# WHAT THE EXERCISE ASKS:
According to the post about a visit to Filoli, how many Hydrangea petiolaris plants does the writer have in their own garden?

# TEXT SHOWN:
I played hookie--again. This was spontaneous hookie; I planned last week's hoookie several days in advance. (And, technically, neither was true hookie; I used my vacation time.)
Anyhow, last night, my soil science teacher invited some of us to accompany his introductory horticulture class on a field trip to Filoli. I'd never been. This place isn't my style at all (in fact, it's rather antithetical to my style), but whatever. When you live in the Bay Area and people find out you garden, it's always, "Have you been to Filoli? Oh my god, Filoli's so beautiful!" Filoli, Filoli, Filoli!
It is beautiful--if you like the relentless, aggressive structure of the formal garden. Me, not so much.
It was good to see a few things I've heard about many times over the years, especially the Camperdown elms.
Sooo, wanna see some pictures?
The front door.
Plantings around the entry courtyard.
Tulips and muscari in the...portico?
They sell (mostly unspectacular) plants in a courtyard behind the house. But this is lovely.
Now we'll just wander around if that's okay.
Easter tulip scene...
Hydrangea petiolaris. For whatever reason, this plant is rarely used in California. (But it's widely available on a seasonal basis and I have two in my garden.)
Tulips and erysimum (wallflower); I really like wallflower. The Bay Area has at least two or three native wallfowers; I have a terrible time getting them to grow in my garden.
This is very groovy. A celtic knot in plants.
Hard to take a picture of.
It should be planted under an overlook, of which there are many at Filoli, so it can be better appreciated.
They have little ones too.
I want all of us to try growing one of these, okay?
I saved the best for last.
Ulmus glabra 'Camperdownii'. If you're a plant lover who's never seen one of these in bloom, it's worth going out of your way for.
Really, one of horticulture's greatest aesthetic achievements. Hard to enjoy it with all these people around.
The canopy weeps down to the ground.
Actually, it doesn't end here.
We have more tulips.
Now I have to find something good to end with.

# ENTRIES SHOWN:

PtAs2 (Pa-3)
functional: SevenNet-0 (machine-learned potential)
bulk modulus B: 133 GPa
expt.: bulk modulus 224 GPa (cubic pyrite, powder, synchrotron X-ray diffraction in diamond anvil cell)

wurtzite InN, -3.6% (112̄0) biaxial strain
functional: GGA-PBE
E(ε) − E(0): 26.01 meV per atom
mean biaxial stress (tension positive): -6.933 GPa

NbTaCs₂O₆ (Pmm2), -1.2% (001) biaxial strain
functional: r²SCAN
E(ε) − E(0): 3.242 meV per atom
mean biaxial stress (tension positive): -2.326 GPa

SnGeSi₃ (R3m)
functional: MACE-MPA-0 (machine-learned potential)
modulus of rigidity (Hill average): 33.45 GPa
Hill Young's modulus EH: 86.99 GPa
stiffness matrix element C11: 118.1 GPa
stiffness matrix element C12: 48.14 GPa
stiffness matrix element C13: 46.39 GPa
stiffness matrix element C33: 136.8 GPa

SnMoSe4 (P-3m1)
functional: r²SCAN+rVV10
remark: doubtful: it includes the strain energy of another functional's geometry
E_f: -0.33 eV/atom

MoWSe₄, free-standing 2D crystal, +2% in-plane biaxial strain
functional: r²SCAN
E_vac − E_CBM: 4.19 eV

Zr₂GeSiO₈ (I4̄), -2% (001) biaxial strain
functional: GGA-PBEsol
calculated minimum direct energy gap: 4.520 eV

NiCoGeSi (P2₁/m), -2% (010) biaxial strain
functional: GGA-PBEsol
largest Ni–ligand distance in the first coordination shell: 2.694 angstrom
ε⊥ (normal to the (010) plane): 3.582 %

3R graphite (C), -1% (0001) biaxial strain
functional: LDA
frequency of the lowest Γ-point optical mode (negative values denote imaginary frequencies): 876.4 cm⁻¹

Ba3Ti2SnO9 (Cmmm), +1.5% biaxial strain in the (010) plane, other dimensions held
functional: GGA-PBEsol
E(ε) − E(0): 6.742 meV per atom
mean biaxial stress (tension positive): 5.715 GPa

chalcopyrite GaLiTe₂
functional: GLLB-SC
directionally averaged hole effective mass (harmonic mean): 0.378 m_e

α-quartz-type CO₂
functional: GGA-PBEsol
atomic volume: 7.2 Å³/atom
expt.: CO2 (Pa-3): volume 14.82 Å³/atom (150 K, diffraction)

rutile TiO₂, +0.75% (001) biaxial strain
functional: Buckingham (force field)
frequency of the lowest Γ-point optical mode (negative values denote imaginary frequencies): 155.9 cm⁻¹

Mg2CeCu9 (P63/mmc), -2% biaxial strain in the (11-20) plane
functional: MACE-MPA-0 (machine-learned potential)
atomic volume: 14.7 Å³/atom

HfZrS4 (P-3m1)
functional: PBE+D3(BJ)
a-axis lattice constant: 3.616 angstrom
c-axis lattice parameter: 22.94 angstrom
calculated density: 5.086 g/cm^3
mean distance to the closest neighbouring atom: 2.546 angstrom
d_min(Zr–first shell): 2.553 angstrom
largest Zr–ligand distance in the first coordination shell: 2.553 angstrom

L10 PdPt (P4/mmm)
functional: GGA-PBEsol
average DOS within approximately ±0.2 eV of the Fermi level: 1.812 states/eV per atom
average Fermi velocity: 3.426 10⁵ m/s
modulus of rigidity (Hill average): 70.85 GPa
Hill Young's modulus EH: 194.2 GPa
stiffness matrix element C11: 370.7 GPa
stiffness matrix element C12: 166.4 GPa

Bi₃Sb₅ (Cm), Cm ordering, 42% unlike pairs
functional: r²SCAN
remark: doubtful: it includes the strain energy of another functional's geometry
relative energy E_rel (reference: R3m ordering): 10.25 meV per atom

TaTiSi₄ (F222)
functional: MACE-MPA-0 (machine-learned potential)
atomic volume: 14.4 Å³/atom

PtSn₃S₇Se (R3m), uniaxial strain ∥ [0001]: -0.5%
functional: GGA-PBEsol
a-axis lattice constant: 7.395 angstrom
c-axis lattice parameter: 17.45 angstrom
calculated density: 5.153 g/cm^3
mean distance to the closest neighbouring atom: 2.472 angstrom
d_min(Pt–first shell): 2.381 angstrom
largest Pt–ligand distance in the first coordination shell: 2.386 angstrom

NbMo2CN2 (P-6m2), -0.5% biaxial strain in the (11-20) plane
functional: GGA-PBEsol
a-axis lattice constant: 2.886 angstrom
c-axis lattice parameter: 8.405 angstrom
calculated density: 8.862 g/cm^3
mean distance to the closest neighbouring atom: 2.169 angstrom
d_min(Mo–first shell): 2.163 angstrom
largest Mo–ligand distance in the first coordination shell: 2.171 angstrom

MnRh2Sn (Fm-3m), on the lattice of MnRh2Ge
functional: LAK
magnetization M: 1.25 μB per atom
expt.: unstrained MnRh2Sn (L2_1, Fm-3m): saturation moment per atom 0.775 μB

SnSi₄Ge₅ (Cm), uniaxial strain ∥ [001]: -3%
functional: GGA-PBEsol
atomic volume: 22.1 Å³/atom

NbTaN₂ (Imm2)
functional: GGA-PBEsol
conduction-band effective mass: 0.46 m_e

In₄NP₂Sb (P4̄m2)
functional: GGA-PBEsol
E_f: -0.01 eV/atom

# ANSWER SPACE:
Two.